Tuesday, September 16, 2014

The big blue book

Having published my notes on  intentional spinning, it is only fair that I publish my notes on Alden Amos's Big Book of Hand Spinning.

pg 15  Good!
pg 19   Twisty sticks were a standard tool of wool sorters and wool buyers for at least a thousand years.

pg 42 Diz also controls rachet.The process is critical to the structure of the yarn.  This needs to be considered as commercial slivers of top are used.  It is often worth washing, combing, and dizing, commercial top to get a desired rachet

pg 44  For objects requiring high collapse rates, the wool can be scoured, and reoiled. This gives a more uniform collapse, and a much more durable object.  Lanolin can be recycled. Since the modern Welch blankets are patterned we can assume that the yarns were (sometimes) dyed and thus scoured.

pg47 Good!!  I have gone around the block on wool washes, and am back to soap with soft water.  Alden's advice on cleaning fleece is still among the best.

pg 73  AA should have included mechanical details of DRS.

pg 123 AA should have included spinning techniques for DRS systems.  They are different.

pg 131 GOOD!  Grist is dependent on yarn tension.

pg 185 There are pix of accelerator wheels  but no discussion of their virtues and vices. Virtues include less slippage. Their great vice is that the drive bands are a problematic.  Everything is going faster, so a thrown drive band can catch and break a flyer arm. Everything is going faster, so oil is essential and thrown oil a problem.  In high speed worsted spinning, a resonance can set up at the drafting triangle resulting alternate over spin and under spin.  The solution is a softer fiber prep to isolate twist propagation.  comb and diz.  On the other hand, such singles look like "hand spun".
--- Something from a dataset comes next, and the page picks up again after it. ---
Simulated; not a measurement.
{"formula": "Sr2Ag4GaSn3", "space_group": "P-4m2", "property": "Bader charges", "method": {"name": "r²SCAN, with Bader's analysis of the density", "program": "our DFT code", "known_error": "In our tests on over 100 crystals, our DFT code's and VASP's mean charges of an element differed by 0.01 e in the median, and by about 0.3 e at most, in perchlorates, where our DFT code's match a calculation with all the electrons."}, "notes": ["Sites are numbered by element in the order of the structure's list, and are given only where an element's atoms differ by 0.05 e or more.", "A Bader charge is not an oxidation state: in a salt it's usually smaller, and in an alloy it also counts how the atoms share the space.", "Our own script averages the atoms' charges, and gives any maximum of the density on a bond between two like atoms of a non-metal or metalloid to those atoms.", "Electrons between the atoms, as in an electride, count as an atom's unless the density has a maximum there.", "The values leave out spin–orbit coupling."], "values": {"mean_charges_e": {"Sr": 1.42, "Ag": -0.56, "Ga": -0.03, "Sn": -0.19}, "charges_of_unlike_sites_e": {"Ag1": -0.42, "Ag2": -0.42, "Ag3": -0.7, "Sn1": -0.05, "Sn2": -0.26}, "mean_basin_volumes_Å3": {"Sr": 20.6, "Ag": 24.5, "Ga": 22.0, "Sn": 28.1}}, "structure": {"cell": {"a": 4.585, "c": 11.677}, "sites": [["Sr", "2g", 0, 0.5, 0.2496], ["Ag", "1a", 0, 0, 0], ["Ag", "1b", 0.5, 0.5, 0], ["Ag", "2g", 0, 0.5, 0.6316], ["Ga", "1c", 0.5, 0.5, 0.5], ["Sn", "1d", 0, 0, 0.5], ["Sn", "2g", 0, 0.5, 0.8647]], "relaxed_in": "r²SCAN", "starting_structure": "a calculated one from the Alexandria database"}, "ground_state": {"method": "r²SCAN", "program": "our DFT code", "energy_above_hull_meV_per_atom": 40, "magnetic_order": "none"}, "run_times": {"this_property": ["Our DFT code, r²SCAN single point with Bader charges (10 atoms, 384 k-points): 49 s on 4 vCPUs (AMD EPYC)."]}}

pg 190: Double treadle systems will transfer more energy to the flyer/bobbin assembly. A double treadle system will put less stress on the wheel for the same energy transfer.  Double treadle systems will have less slippage.  Fine spinning requires huge amounts of twist.  The only way you are going to get there is high speed, and that implies big ratios - hence double treadles.

pg 210 The the flyer/bobbin assembly derived from the 11th century miniaturization of a large device used to wind thrown silk near Florence, Italy.

pg 210 Leo was looking at winders for the silk throwing industry.  Here Alden misses the point that Leo is working for the ruler of a city where there were 400,000 textile workers in fierce competition with the 400,000 textile workers in the adjacent city. Leo worked as military engineer, and would have been making rope from hemp for military use. Leo also did  work for families that provided banking, insurance, and factor services to the textile industries in Italy, France, and Flanders.

pg 210 A DRS controlled flyer/bobbin assembly can produce twice as much woolen yarn per day as a great wheel, and 4 times as much worsted yarn per day as a drop spindle. A DRS controlled flyer/bobbin assembly can produce more consistent yarn than either a great wheel or a drop spindle. This had value for spinners producing yarn for weavers. Weavers do not pay for singles that are too heavy or too light.

About that time, such singles were also plied up as hosiery yarns.  It is a very useful grist to be able to spin quickly and reliably.

pg 211 DRS controlled flyer bobbin system can have slack between the drafting triangle and orifice.  In commercial use, such systems are used for winding rovings and slivers that would stretch under tension.

pg 240 AA should have noted that a DRS system can easily produce at twice that rate.

pg 94/383 Factors should be discussed in more detail including effect of fiber.

pg 385 Factors should be given for better grist to WPI conversion.  I have gone back and forth on whether this is an omission or simply a matter of style.

pg 378 Bobbin capacity is highly dependent on tension and how rapidly the yarn is advanced across the face of the bobbin. Yarn construction also affects capacity, eg, less woolen than worsted.

Over all, Alden's sins are those of omission, and I cannot fault him for taking the space to explain things more clearly rather than going into DRS where the market had already told him that it was not interested.

I find it amusing that Interweave fact checked AA, but let JM's errors in heat physics slip through.

I use flyers made by Alden Amos, but I modified both the bobbin whorl and the flyer whorls.